Thailand’s baht fell from a one-week high on speculation importers will step up dollar purchases to take advantage of a more favorable exchange rate. Bonds held steady.
A government report due as early as this week may show imports climbed 13.4 percent in June after an increase of 18.2 percent the previous month, according to the median estimate of economists in a Bloomberg survey. Southeast Asia’s second- largest economy probably posted a fourth monthly trade deficit amounting to $1.2 billion, the analysts estimated.
“Importers, including gold companies, may want to buy the dollar as the baht strengthened lately,” said Norawit Suparinayok, a foreign-exchange trader at Bangkok Bank Pcl. (BBL) “Risk sentiment is quite stable and some investors may think gold prices will go up.”
The baht dropped 0.4 percent to 31.69 per dollar as of 3:22 p.m. in Bangkok, according to data compiled by Bloomberg.
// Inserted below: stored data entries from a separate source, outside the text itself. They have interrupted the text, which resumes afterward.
First-principles data

HSE gives the titanium interstitial in monoclinic HfO2 (space group #14) (spin state with total moment 1 μB for defect charge +3 and 0 μB for defect charge +2) (remark: the spin is unsure; the host also self-traps holes; such energies were too low in their lab check) a vertical emission energy if radiative (hole capture at charge +2) of 2.27 eV and a vertical photoionization energy (hole release from charge +3) of 4.17 eV.
HISS predicts that P on O's site in α-Al2O3 (space group R-3c) (net spin 0 μB at charge +7 and 1 μB at charge +6) (remark: it has rearranged away from the named sites; one charge is never the lowest (negative U); the same atoms are lower as another defect; an unsure charge correction; such values missed their lab check) has a vertical emission energy if radiative (electron capture at charge +7) of 3.56 eV, a vertical photoionization energy (electron release from charge +6) of 7.30 eV, a vertical emission energy if radiative (hole capture at charge +6) of 2.15 eV and a vertical photoionization energy (hole release from charge +7) of 5.88 eV.
HSE gives substitutional calcium on the silicon site in 4H-SiC (at the k site of Si, total magnetic moment 1 μ_B for q = -1 and 0 μ_B for q = -2) (remark: such energies were too low in their lab check) a vertical emission energy if radiative (electron capture at charge -1) of 1.13 eV, a vertical photoionization energy (electron release from charge -2) of 1.99 eV, a vertical emission energy if radiative (hole capture at charge -2) of 1.15 eV and a vertical photoionization energy (hole release from charge -1) of 2.01 eV.
HISS gives substitutional copper on the indium site in c-In2O3 (In site, CN = 6 (O), d_avg = 2.18 Å, M = 3 μB (q = +1), 2 μB (q = 0)) (remark: the spin is unsure; such values missed their lab check) a vertical emission energy if radiative (electron capture at charge +1) of 1.51 eV.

First-principles data

CaPuTe2 (space group P-3m1) by r2SCAN+rVV10 → Pu-projected spin moment magnitude from a calculation with spin-orbit coupling 5.18 μB, total spin moment (SOC included) 5.72 μB per formula unit
AgSb2S4 (space group #15) by r²SCAN → ⟨V_Bader⟩(Ag) 22.8 Å^3, ⟨V_Bader⟩(Sb) 19.4 Å^3, ⟨V_Bader⟩(S) 27.3 Å^3
KAuC2 (space group #123) by r²SCAN → m*_DOS (electrons) 1.0 m_e, effective DOS N_c (T = 300 K) 2.7e+19 per cm³, E_CB2 − E_CB1 1.72 eV, hole effective mass m_h* 0.81 m_e, hole DOS effective mass 2.5 m_e, VB effective density of states at 300 K 9.8e+19 per cm³
Sr2Ir4GeAs3 (space group #115) by r²SCAN → elastic tensor component C11 206 GPa, elastic tensor component C12 104 GPa, elastic tensor component C13 107 GPa, elastic tensor component C33 226 GPa, elastic tensor component C44 67.3 GPa, elastic tensor component C66 56.0 GPa
ScRu2Al2 (space group #127) by r²SCAN → average volume per atom 15 Å3/atom
Sc2Ru3Al (space group Cmmm) by r²SCAN → density of electronic states at ε_F 0.77 per eV per atom
Mn12O7F17 (space group #1) by r2SCAN+U shifted to the HSE06 gap → index of refraction at 41° to the b-axis for a wavelength of 589 nm 1.86, refractive index for 589 nm light polarised at an angle of 22° to the a-axis 1.89, n (λ = 589 nm, E at 48° to c) 2.50
Hf3Pd4In2 (space group #164) by r²SCAN → formation enthalpy -0.6 eV atom⁻¹
MnB2 (space group Pmmn) by r²SCAN → average net Bader charge per Mn atom 0.70 e, average net Bader charge per B atom -0.35 e
Ca3ZnAl4 (space group #59) by r²SCAN → absorption cross section per particle volume (C_abs/V) for a small sphere immersed in water, 400 to 700 nm 15 μm²/μm³, absorption cross section per particle volume (C_abs/V) for a small sphere immersed in water, 700 to 1350 nm 4.3 μm²/μm³
CoSn(BO3)2 (space group #148) by r2SCAN+U → VB effective density of states at 300 K 8.2e+20 per cm³, VB1–VB2 splitting in the spin channel of the VBM 0.07 eV, depth of the opposite-spin valence-band top below the VBM 0.13 eV
ScMg2Ru (space group #71), 99Ru Mössbauer spectrum by r²SCAN → isomer shift (IS) at the Ru site relative to Ru metal -0.28 mm/s, quadrupolar coupling constant at the Ru nucleus 0.81 mm/s, electric field gradient V_zz at Ru 10.5 ×10²¹ V/m², (V_xx − V_yy)/V_zz at the Ru site 0.14
K2NaVBr6 (space group Fm-3m) by HSE → largest magnitude of the magnetisation integrated over one V-centred atomic sphere 1.83 μB
La2Au4AlSi3 (space group #115) by r²SCAN → La-5d N(E_F) per eV per La atom 0.47, La-4f N(E_F) per eV per La atom 0.096, Au-5d N(E_F) per eV per Au atom 0.092, Al-3p N(E_F) per eV per Al atom 0.24, Si-3p N(E_F) per eV per Si atom 0.29
CaMgZn2H8 (space group #147) by r²SCAN → shortest Zn–H distance 1.62 Å, shortest Mg–H distance 1.92 Å, shortest Ca–H distance 2.49 Å
MgAgGa (space group #189) by r²SCAN → Ag-4d N(E_F) per eV per Ag atom 0.041, Ga-4s N(E_F) per eV per Ga atom 0.067, Ga-4p N(E_F) per eV per Ga atom 0.45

Q: What does r2SCAN meta-GGA give for FeB-type zirconium monosilicide (evaluated at temperature T = 600 K) (remark: metallic, and in good metals electrons carry most of the heat; by r2SCAN, their part is 37 W/(m K) at 300 K; the lattice part leaves out scattering by electrons, so may be too high)?
A: The lattice component of thermal conductivity (κl) is 14 W m⁻¹ K⁻¹, the lattice thermal conductivity without isotope scattering is 15 W m⁻¹ K⁻¹, the κ_lat (grain size 100 nm) is 8.8 W m⁻¹ K⁻¹, the thermal diffusivity α (lattice only) is 6.3 mm²/s, the constant-volume heat capacity is 2.27 MJ/(m³ K) and the heat-capacity-weighted anharmonic linewidth-to-frequency ratio in percent is 0.84.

[PBEsol] YAl3In2N6 in P3m1, C substituting for N (site 1 of 6), 1 in 24: substitutional energy = 4.11 eV
[TPSS] WMoSeSTe2 in P3m1, As substituting for Se, 1 in 4 (remark: doubtful: it includes the strain energy of another functional's geometry): substitutional energy = 1.37 eV
[PBE] V (vanadium metal) in Im-3m, cubic, substitutional Mn (Mn_{V}), 1 in 32: substitutional energy = -0.64 eV
[MACE-MPA-0 (machine-learned potential)] Al2InP2As in P3m1, trigonal, Si substituting for P (Si_{P}) (next to 4 Al), 1 in 8: substitutional energy = 1.72 eV
[LDA] MoTaS2Se2 in P3m1, trigonal, I substituting for S (I_{S}) (next to 3 Ta), 1 in 8 (remark: doubtful: it includes the strain energy of another functional's geometry): substitutional energy = 0.40 eV
[PBEsol] Ruddlesden–Popper Ti2Sr3O7 in I4/mmm, tetragonal, Ca substituting for Sr (Ca_{Sr}) (12-fold site), 1 in 6 (remark: doubtful: it includes the strain energy of another functional's geometry): substitutional energy = 0.45 eV
[PBEsol] vacancy-ordered double perovskite caesium hexachloroplumbate(IV), Sb substituting for Pb (Sb_{Pb}), 1 in 4 (remark: doubtful: it includes the strain energy of another functional's geometry): substitutional energy = -0.35 eV
[PET-OMat-S+D3(BJ) (machine-learned potential)] LiCaSb in P4/nmm, Sn substituting for Sb, under +1% of biaxial strain in the (001) plane (on the ordered crystal's own axes), 1 in 8: substitutional energy = 1.33 eV
[SevenNet-l3i5 (machine-learned potential)] Pb2ZrTiO6 (lead zirconate titanate 50/50) in P4mm, tetragonal, Cu substituting for Pb (Cu_{Pb}) (site 2 of 2), 1 in 6: substitutional energy = 1.97 eV
[rev-vdW-DF2] CdCl2 (cadmium dichloride), Br substituting for Cl (Br_{Cl}) in a sheet, 1 in 24 (remark: doubtful: it includes the strain energy of another functional's geometry): substitutional energy = 0.22 eV
[r2SCAN] defect chalcopyrite mercury gallium sulfide, Al substituting for Hg (Al_{Hg}), 1 in 5: substitutional energy = -0.84 eV
[r2SCAN] InP (indium monophosphide), Pb substituting for In (Pb_{In}), 1 in 27 (remark: doubtful): substitutional energy = 1.64 eV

The currency touched 31.54 yesterday, the strongest level since July 6. Its one-month implied volatility, a measure of exchange-rate swings used to price options, was unchanged at 5.02 percent.
The yield on 3.25 percent government bonds due June 2017 held at 3.23 percent, according to data compiled by Bloomberg.
Gold dropped 0.4 percent this week to $1,582.75 an ounce.